Jill Janows, filmmaker and executive producer of PBS's "Culture Shock," says she was inspired to make the TV series because there were questions in the air that kept nagging at her.

"Why do people get so upset about the arts [such as Mark Twain's novel 'The Adventures of Huckleberry Finn,' which has been called racist]? What does cultural conflict tell us about a society, and is there a history and a context to this social phenomenon...?" Ms. Janows wondered.

Controversy over funding of the National Endowment for the Arts was one indication of the cultural climate in the early 1990s, when taxpayers asked whether they should be forced to pay for art they deemed offensive such as photos by Andres Serrano.

Janows says she took a risk that such a discussion would still be relevant at the end of the century.

"As we all know, the arts and their impact on society are still huge public issues," she says. "The series is topical."

The series selects four works of art that are clustered around the first part of the 20th century: "Born to Trouble: 'Adventures of Huckleberry Finn,' " "The Shock of the Nude: Manet's 'Olympia,' " "Hollywood Censored: Movies, Morality, & the Production Code," and "The Devil's Music: 1920s Jazz."

"Huckleberry Finn" was attacked for its low morals when it was published in 1885. It has become a classic, but its power to provoke passion in readers remains strong. The show uses the current-day discussion - is the book racist or did Twain author a brilliant satire - as a tool to examine the role of art in society.
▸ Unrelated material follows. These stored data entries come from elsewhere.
IrAl3 [No. 13], same cell size and shape as AgAl3; LAK; electronic density of states near the Fermi level (within about 0.2 eV) 0.379 states/eV per atom
Cd2AgZn [No. 99]; hybrid DFT (HSE06); electronic density of states near the Fermi level (within about 0.2 eV) 0.225 states/eV per atom; average vF 13.56 10⁵ m/s
ErFe2Si2 [No. 139]; hybrid DFT (HSE06) (remark: doubtful); electronic density of states near the Fermi level (within about 0.2 eV) 0.218 states/eV per atom
HfFe4Pd [F-43m], +2.25% shear strain between [110] and [001]; DFT (PBEsol); electronic density of states near the Fermi level (within about 0.2 eV) 0.975 states/eV per atom; spin polarization around the Fermi energy -19.26 %; highest spin magnetic moment among all atomic sites 2.014 μB; total energy per atom referenced to zero strain 2.222 meV atom⁻¹; shear stress σs 2.499 GPa
TaW [Cmmm]; rSCAN; electronic density of states near the Fermi level (within about 0.2 eV) 0.741 states/eV per atom; average vF 6.445 10⁵ m/s
Mg2ScZn [No. 99]; SCAN+rVV10; electronic density of states near the Fermi level (within about 0.2 eV) 0.747 states/eV per atom
CaRuSn [No. 129]; BEEF-vdW; electronic density of states near the Fermi level (within about 0.2 eV) 0.404 states/eV per atom
Ga2NSb [Pmc21], +2.4% uniaxial strain along [100], other dimensions held; DFT (r2SCAN); electronic density of states near the Fermi level (within about 0.2 eV) 0.157 states/eV per atom; total energy per atom referenced to zero strain 4.321 meV atom⁻¹; uniaxial tensile stress (negative in compression) 3.034 GPa
LaIrGa3 [I4mm]; mBEEF; electronic density of states near the Fermi level (within about 0.2 eV) 0.567 states/eV per atom
Ni2CuIn [No. 139]; hybrid DFT (HSE06); electronic density of states near the Fermi level (within about 0.2 eV) 0.240 states/eV per atom; average vF 9.933 10⁵ m/s
Ge3Si2C [No. 156], (11-20) plane strained biaxially by +2.4%; GFN1-xTB (tight binding); electronic density of states near the Fermi level (within about 0.2 eV) 0.162 states/eV per atom; total energy per atom referenced to zero strain 5.329 meV atom⁻¹; average in-plane stress (tensile positive) 1.592 GPa
nickel disilicide [No. 58], same cell size and shape as PtSi2; DFT (PBEsol); electronic density of states near the Fermi level (within about 0.2 eV) 0.410 states/eV per atom
Nb2Ti2CN [No. 6]; r²SCAN+D3(BJ); electronic density of states near the Fermi level (within about 0.2 eV) 0.438 states/eV per atom
IrAgCu3 [Cm], +2.4% biaxial strain in the (001) plane; SOGGA11; electronic density of states near the Fermi level (within about 0.2 eV) 0.612 states/eV per atom; total energy per atom referenced to zero strain 13.72 meV atom⁻¹; average in-plane stress (tensile positive) 6.790 GPa
ZrTaSi [No. 139], under +4.5% shear between [001] and [100]; hybrid DFT (HSE06); electronic density of states near the Fermi level (within about 0.2 eV) 0.356 states/eV per atom; total energy per atom referenced to zero strain 11.31 meV atom⁻¹; shear stress σs 4.441 GPa
ordered Sn0.375Si0.625 [No. 160], at a pressure of 2 GPa; DFT (PBEsol); electronic density of states near the Fermi level (within about 0.2 eV) 0.040 states/eV per atom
First-principles data

K2SeS4 (space group P41212) was studied in r2SCAN, where its calculated E_gap equals 1.59 eV.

Formula & Case & Functional & Remark & Integrated IR absorption intensity per cell, polarised along the surface normal [km/mol] \\
\hline
amorphous SiO2 with 4.1 OH per nm² & band of the bend of CH bonded to two C (the 4th highest in wavenumber of 6 such; 2 modes per cell) at the reacting site after the step O-H* + SiPh(OMe)3 → O-SiPh(OMe)2* + MeOH, 1.5 nm² cell & rev-vdW-DF2 & not checked against measurements; one small patch, and a learned potential made the glass; the product may have lower forms & 5.0 \\
clean Si(001)-(2×1) surface & band of the umbrella of SiH3 bonded to Ge (one mode per cell) at the reacting site after the step SiH4(g) → SiH3* + H* (at neighbouring atoms of two dimers in one row (bare Ge and bare Ge)), 2.4 nm² per periodic cell & rev-vdW-DF2 & not checked against measurements; the product may have lower forms & 140 \\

{"formula": "Rb₂SnO₂", "sg": "P2₁2₁2₁", "case": "119Sn Mössbauer spectroscopy", "xc": "r²SCAN", "δIS (Sn, rel. to CaSnO₃ or SnO₂) [mm/s]": 1.88, "quadrupole splitting (QS) at the Sn site [mm/s]": 2.01, "electric field gradient Vzz at Sn [×10²¹ V/m²]": -23.7, "electric field gradient asymmetry η at the tin nucleus": 0.40}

"The historical context in which we teach in the classroom today is one that really holds up a very Eurocentric perspective on history," says Kathy Monteiro, an Arizona mother who fought to have the book removed from her daughter's high school required-reading list.

Ms. Monteiro, secretary of the Arizona office of the NAACP and a junior-high teacher, says that the book should not be required because the racial issues it raises are too painful for students in most high school classrooms. She says her daughter and other classmates of color were faced with racial epithets and harassment after reading the book.

James Miller, former trustee of the Mark Twain Memorial, says that part of the problem with "Huck Finn" is "that it has become, since World War II, a kind of whipping boy for all kinds of unresolved anxieties about race in American culture. It bears the burden of that sometimes, and very often it doesn't bear it because it can't really resolve these questions."

But Janows says the questions are often as important as the answers: "It was [Pablo] Picasso who said that great art gives form to our terror, as well as our desires." The show is about how art may express the anxieties of an age, she says, along with its dreams and ambitions.